**EXERCISE AIM**
Using the records below, give again exactly the lines from the line that contains "axial strain along" through the line that contains "(polycrystal, 293 K)", both ends included, and only those.

**SOURCE DATA**

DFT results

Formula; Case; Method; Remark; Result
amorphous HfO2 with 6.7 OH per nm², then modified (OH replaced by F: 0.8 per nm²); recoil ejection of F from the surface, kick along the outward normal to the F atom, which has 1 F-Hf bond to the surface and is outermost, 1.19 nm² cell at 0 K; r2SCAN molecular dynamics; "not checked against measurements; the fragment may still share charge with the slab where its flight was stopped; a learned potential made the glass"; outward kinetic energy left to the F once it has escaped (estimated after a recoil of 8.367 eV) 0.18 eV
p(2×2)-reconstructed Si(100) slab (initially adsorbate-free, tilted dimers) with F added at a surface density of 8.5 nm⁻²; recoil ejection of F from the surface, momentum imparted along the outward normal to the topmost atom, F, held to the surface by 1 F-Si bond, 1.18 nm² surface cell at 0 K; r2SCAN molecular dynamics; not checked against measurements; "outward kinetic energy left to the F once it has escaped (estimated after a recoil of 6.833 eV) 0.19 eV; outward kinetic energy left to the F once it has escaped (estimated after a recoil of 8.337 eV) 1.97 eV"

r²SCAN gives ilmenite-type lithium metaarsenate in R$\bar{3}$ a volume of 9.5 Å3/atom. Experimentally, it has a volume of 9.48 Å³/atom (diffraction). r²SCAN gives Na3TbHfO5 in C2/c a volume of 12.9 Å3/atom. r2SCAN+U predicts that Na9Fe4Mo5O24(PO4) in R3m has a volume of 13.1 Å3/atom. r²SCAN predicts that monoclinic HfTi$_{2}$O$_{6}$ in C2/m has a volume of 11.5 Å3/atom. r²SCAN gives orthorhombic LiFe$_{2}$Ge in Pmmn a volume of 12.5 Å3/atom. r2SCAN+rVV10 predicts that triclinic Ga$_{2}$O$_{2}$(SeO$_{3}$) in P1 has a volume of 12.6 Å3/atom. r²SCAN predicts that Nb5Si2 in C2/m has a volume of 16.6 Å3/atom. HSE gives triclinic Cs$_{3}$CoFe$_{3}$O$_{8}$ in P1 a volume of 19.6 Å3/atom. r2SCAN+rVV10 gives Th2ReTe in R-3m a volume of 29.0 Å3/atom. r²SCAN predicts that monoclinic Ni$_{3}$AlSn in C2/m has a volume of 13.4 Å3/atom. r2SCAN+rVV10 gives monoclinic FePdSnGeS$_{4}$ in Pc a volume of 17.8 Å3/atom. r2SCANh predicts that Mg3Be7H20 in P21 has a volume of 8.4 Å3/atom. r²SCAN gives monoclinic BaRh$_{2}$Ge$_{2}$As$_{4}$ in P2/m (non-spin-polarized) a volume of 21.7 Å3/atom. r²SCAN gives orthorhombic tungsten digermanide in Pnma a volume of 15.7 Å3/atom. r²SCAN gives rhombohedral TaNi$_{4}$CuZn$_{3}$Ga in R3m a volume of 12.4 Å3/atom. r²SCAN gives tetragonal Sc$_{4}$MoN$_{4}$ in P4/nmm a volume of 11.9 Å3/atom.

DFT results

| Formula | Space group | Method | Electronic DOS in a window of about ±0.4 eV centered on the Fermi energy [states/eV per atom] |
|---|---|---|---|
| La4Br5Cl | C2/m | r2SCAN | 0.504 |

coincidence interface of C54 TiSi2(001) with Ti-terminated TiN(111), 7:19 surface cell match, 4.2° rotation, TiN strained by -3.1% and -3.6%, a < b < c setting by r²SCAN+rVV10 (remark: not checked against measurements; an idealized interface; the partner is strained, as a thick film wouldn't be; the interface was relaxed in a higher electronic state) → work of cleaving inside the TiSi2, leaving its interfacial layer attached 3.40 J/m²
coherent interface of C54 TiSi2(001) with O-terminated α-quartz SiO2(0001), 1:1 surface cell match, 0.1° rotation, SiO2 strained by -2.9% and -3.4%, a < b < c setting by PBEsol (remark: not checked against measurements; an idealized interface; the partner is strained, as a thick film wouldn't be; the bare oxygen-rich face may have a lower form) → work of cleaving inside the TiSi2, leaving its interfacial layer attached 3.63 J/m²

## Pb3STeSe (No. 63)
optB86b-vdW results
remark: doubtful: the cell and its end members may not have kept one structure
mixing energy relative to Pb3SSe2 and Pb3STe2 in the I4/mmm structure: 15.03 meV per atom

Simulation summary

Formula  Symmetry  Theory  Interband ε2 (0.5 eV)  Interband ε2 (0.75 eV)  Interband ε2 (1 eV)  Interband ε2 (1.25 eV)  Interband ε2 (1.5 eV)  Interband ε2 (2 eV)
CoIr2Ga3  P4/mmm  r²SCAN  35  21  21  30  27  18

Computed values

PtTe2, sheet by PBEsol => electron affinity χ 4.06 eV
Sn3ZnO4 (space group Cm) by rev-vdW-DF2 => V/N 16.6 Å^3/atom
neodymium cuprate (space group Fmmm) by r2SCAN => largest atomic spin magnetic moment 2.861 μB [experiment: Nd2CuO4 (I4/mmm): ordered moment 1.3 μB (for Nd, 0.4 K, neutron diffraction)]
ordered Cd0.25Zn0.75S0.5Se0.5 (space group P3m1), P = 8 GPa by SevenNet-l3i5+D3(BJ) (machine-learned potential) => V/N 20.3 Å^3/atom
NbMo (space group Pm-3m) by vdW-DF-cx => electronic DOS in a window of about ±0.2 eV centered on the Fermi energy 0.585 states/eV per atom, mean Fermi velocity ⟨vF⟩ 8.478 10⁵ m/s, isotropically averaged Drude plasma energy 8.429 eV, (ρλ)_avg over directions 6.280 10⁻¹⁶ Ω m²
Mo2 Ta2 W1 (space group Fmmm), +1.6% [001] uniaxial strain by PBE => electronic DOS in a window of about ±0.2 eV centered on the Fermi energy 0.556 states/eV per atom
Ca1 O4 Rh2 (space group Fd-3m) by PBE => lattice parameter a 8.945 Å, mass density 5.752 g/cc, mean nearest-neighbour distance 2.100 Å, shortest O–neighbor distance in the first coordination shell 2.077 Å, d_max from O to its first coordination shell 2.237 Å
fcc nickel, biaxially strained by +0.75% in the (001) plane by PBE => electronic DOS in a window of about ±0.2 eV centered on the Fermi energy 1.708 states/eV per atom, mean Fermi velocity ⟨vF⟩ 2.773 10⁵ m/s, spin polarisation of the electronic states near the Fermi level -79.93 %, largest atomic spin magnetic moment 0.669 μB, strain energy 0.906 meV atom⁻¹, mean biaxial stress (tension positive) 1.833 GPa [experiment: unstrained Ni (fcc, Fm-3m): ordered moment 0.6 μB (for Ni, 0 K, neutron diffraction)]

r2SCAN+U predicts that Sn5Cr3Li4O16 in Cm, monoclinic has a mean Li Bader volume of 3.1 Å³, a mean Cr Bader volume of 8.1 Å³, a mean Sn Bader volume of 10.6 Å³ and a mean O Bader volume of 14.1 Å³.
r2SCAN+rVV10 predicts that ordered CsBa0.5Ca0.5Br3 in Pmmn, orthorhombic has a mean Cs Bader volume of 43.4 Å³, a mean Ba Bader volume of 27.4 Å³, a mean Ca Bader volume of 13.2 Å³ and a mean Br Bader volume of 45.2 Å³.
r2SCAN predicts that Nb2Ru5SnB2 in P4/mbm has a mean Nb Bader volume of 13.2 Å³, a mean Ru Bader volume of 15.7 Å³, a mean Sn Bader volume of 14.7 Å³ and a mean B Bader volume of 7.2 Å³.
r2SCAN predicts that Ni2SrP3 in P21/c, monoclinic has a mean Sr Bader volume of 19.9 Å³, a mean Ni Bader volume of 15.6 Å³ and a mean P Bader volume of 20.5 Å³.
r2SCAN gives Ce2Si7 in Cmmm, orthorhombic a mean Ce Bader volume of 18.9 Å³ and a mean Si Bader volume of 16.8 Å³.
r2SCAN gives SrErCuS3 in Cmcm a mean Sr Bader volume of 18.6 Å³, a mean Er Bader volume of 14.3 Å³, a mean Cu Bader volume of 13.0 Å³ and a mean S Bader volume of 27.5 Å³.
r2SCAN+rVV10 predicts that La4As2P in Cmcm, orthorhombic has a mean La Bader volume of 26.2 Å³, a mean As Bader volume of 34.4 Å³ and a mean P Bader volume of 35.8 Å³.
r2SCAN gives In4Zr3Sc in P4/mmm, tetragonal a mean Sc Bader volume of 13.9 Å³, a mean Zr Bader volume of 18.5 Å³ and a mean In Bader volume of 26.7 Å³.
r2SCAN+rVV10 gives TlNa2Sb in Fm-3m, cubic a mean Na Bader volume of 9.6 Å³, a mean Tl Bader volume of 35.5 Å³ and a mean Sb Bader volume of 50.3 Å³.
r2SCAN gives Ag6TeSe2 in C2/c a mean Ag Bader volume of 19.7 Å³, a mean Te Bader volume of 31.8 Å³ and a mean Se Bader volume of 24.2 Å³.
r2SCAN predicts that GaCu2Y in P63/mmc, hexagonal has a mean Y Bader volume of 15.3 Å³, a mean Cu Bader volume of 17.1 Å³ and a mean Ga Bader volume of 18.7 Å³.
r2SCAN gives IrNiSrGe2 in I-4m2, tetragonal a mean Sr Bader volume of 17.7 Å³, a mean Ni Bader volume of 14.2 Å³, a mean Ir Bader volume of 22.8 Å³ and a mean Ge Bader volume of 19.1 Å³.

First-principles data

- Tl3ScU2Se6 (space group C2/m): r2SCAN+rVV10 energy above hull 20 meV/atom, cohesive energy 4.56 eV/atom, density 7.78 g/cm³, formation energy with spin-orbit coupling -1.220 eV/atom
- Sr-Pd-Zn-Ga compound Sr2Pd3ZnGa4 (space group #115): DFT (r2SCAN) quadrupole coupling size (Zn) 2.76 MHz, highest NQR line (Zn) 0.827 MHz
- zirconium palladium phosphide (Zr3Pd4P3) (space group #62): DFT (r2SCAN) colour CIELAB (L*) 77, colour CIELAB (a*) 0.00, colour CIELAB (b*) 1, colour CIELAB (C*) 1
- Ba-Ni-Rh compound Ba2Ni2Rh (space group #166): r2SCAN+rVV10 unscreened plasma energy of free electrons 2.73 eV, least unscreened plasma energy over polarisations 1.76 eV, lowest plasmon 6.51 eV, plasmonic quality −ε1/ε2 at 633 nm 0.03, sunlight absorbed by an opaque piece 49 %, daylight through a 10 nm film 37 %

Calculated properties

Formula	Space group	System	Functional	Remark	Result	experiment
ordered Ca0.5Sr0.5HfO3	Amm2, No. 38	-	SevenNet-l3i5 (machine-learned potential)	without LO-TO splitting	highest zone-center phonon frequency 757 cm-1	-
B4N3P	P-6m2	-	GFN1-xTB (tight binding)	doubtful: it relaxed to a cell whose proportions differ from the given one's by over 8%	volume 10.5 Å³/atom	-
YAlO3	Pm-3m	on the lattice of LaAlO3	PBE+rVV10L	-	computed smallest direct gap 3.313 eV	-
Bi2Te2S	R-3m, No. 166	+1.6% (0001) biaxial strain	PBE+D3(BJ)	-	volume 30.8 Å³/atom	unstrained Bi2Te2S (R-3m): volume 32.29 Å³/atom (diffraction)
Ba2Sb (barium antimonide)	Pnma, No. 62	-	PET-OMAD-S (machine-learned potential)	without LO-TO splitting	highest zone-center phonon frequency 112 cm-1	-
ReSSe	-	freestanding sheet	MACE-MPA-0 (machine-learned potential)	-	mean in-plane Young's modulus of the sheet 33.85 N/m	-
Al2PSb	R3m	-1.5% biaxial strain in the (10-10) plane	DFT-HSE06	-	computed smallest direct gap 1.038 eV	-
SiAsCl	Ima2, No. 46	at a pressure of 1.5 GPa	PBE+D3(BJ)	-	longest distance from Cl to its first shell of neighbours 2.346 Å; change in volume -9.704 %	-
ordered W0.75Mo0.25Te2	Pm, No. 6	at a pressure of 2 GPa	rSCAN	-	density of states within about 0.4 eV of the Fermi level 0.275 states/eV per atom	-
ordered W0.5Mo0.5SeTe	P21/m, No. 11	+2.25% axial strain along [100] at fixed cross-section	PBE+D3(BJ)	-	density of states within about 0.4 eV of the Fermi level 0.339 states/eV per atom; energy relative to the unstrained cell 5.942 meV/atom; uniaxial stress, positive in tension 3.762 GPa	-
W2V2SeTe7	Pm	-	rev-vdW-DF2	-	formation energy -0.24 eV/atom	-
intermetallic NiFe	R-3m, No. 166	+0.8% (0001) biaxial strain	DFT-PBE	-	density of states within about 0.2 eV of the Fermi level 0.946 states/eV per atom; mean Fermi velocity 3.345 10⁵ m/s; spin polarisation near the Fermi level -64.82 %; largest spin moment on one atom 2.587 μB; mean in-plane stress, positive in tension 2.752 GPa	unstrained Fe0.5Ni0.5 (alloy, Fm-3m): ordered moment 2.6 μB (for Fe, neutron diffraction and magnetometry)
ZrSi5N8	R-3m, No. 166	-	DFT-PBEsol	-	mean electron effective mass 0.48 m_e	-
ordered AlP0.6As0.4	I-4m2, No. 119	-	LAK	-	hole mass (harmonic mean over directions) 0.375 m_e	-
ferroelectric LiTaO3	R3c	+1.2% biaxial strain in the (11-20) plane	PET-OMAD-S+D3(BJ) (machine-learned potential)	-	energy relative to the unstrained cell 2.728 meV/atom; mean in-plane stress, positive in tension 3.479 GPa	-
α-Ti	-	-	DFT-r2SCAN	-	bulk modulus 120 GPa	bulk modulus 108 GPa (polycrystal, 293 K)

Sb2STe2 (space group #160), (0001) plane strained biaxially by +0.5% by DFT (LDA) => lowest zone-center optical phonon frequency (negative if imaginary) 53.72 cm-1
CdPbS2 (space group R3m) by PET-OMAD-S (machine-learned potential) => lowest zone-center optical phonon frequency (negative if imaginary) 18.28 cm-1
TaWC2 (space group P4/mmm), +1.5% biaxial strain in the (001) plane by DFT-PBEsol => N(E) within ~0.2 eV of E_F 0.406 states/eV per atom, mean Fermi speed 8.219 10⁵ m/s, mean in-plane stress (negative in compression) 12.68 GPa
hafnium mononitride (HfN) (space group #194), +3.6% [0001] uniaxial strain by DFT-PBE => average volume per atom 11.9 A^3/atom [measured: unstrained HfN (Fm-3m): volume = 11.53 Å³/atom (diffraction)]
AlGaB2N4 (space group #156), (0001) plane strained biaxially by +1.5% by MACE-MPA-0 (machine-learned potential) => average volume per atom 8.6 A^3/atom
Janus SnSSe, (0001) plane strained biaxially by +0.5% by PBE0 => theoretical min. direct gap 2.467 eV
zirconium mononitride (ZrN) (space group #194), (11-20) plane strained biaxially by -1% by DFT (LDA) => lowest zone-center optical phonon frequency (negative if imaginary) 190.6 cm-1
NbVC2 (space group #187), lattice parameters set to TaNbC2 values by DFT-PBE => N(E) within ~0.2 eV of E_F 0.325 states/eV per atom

**TASK SOLUTION**
ordered W0.5Mo0.5SeTe	P21/m, No. 11	+2.25% axial strain along [100] at fixed cross-section	PBE+D3(BJ)	-	density of states within about 0.4 eV of the Fermi level 0.339 states/eV per atom; energy relative to the unstrained cell 5.942 meV/atom; uniaxial stress, positive in tension 3.762 GPa	-
W2V2SeTe7	Pm	-	rev-vdW-DF2	-	formation energy -0.24 eV/atom	-
intermetallic NiFe	R-3m, No. 166	+0.8% (0001) biaxial strain	DFT-PBE	-	density of states within about 0.2 eV of the Fermi level 0.946 states/eV per atom; mean Fermi velocity 3.345 10⁵ m/s; spin polarisation near the Fermi level -64.82 %; largest spin moment on one atom 2.587 μB; mean in-plane stress, positive in tension 2.752 GPa	unstrained Fe0.5Ni0.5 (alloy, Fm-3m): ordered moment 2.6 μB (for Fe, neutron diffraction and magnetometry)
ZrSi5N8	R-3m, No. 166	-	DFT-PBEsol	-	mean electron effective mass 0.48 m_e	-
ordered AlP0.6As0.4	I-4m2, No. 119	-	LAK	-	hole mass (harmonic mean over directions) 0.375 m_e	-
ferroelectric LiTaO3	R3c	+1.2% biaxial strain in the (11-20) plane	PET-OMAD-S+D3(BJ) (machine-learned potential)	-	energy relative to the unstrained cell 2.728 meV/atom; mean in-plane stress, positive in tension 3.479 GPa	-
α-Ti	-	-	DFT-r2SCAN	-	bulk modulus 120 GPa	bulk modulus 108 GPa (polycrystal, 293 K)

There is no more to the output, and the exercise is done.